It is very important to remember that the Act 250 hearing is a "finding of fact" process, where a decision will be made based on evidence presented, not just on fears or supposition. This project presents legitimate issues of concern, but these issues must be addressed by facts and evidence.
For example, Kingsbury Construction has successfully completed a recent noise test to determine that this project came in under the specified state standard. This is evidence of fact. Another fact, this site has been a working gravel pit for over 40 years. From the '60s through the mid '90s my father, Curly Bowen, excavated, crushed and sold gravel from this pit. Most of the abutting land owners built or bought their houses while this pit was in active use.
Even in the last few years when gravel was not being extracted, the site was being used for log storage with heavy trucks coming and going on Route 100.
Another fact: Kingsbury Construction, which will manage the extraction process, is a nearly 30-year-old family-run business based in Waitsfield that employs people from our town and our Valley.

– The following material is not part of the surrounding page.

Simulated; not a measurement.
{"formula": "Li5SiP3", "space_group": "Cc", "property": "band gap", "method": {"name": "HSE06, without phonons or spin–orbit coupling, but for the values that name the coupling", "program": "dft", "known_error": "In our tests on 150 semiconductors to which it gave 1 to 4 eV, HSE06 missed the measured gap by 0.3 eV on average, and was up to about 1 eV too narrow in ionic ones."}, "notes": ["HSE06's band edges were sought on its k-mesh, at points where the ground state's bands lie at or near their edges, and where its own levels pointed to a narrower gap. So a place that symmetry doesn't fix is usually taken from those bands, and is only rough.", "Coordinates of k are in the reciprocal axes of the conventional cell."], "structure": {"cell": {"a": 12.791, "b": 5.922, "c": 8.636, "beta": 109.54}, "sites": [["Li", "4a", 0, 0.2115, 0], ["Li", "4a", 0.154, 0.2377, 0.355], ["Li", "4a", 0.1757, 0.2658, 0.8642], ["Li", "4a", 0.3238, 0.2359, 0.194], ["Li", "4a", 0.3392, 0.2605, 0.6928], ["Si", "4a", 0.4989, 0.1714, 0.0795], ["P", "4a", 0.156, 0.4893, 0.6019], ["P", "4a", 0.3424, 0.0095, 0.9482], ["P", "4a", 0.4985, 0.4593, 0.2326]], "relaxed_in": "r²SCAN", "starting_structure": "a calculated one from the Materials Project"}, "values": {"band_gap_eV": 2.01, "gap_type": "indirect, but nearly direct", "valence_top_at": "near k = (0.92, 0.4, 0.02)", "conduction_bottom_at": "near k = (0.68, 0.34, 0.09)", "least_direct_gap_eV": 2.03, "least_direct_gap_at": "near k = (0.93, 0.38, 0.01)", "band_gap_with_spin_orbit_eV": 2.01}, "ground_state": {"method": "r²SCAN", "program": "dft", "energy_above_hull_meV_per_atom": 33, "band_gap_eV": 1.57, "magnetic_order": "none"}, "notes_on_the_results": {"notes": ["At their nearest, the two edges' k-points lie 0.13 Å⁻¹ apart.", "Spin–orbit coupling doesn't change the gap in r²SCAN on this structure, and so is taken not to change HSE06's.", "The remaining notes are on the crystal's structure and ground state.", "The crystal lies 33 meV per atom above another structure of this formula, one from OQMD in space group P2_1/c."]}, "run_times": {"this_property": ["HSE06 single point with band energies (18 atoms, 30 k-points, bands at 7 k-points): 19 s on 16 vCPUs (AMD EPYC).", "r²SCAN+SOC single point with band energies (18 atoms, 30 k-points, with a search for the band edges over many further k-points): 47 s on 16 vCPUs (Intel Xeon).", "Together these used 18 vCPU-minutes.", "Of these, the runs added for a study of the band edges with spin–orbit coupling (methods run: r²SCAN+SOC) used 13 vCPU-minutes.", "A calculation may also rest on runs that weren't added for it."]}}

Like Harvey's, Kingsbury's business takes them up and down the Route 100 corridor, their trucks already run on our roads.
Some stories circulating have made this project sound like an international conglomerate is underhandedly coming in to rip down our mountains and crush our highways with armies of huge trucks, subsequently destroying our water, our very way of life. This is simply not true.
Finally, there are very few ways people who work the land in our state are able to make a living from that land. My brother has spent his adult life continuously tending the land that surrounds us in Rochester and Hancock. What is the value to our community of that caretaking? Is it equal to the responsible reopening of an existing gravel pit? I believe so.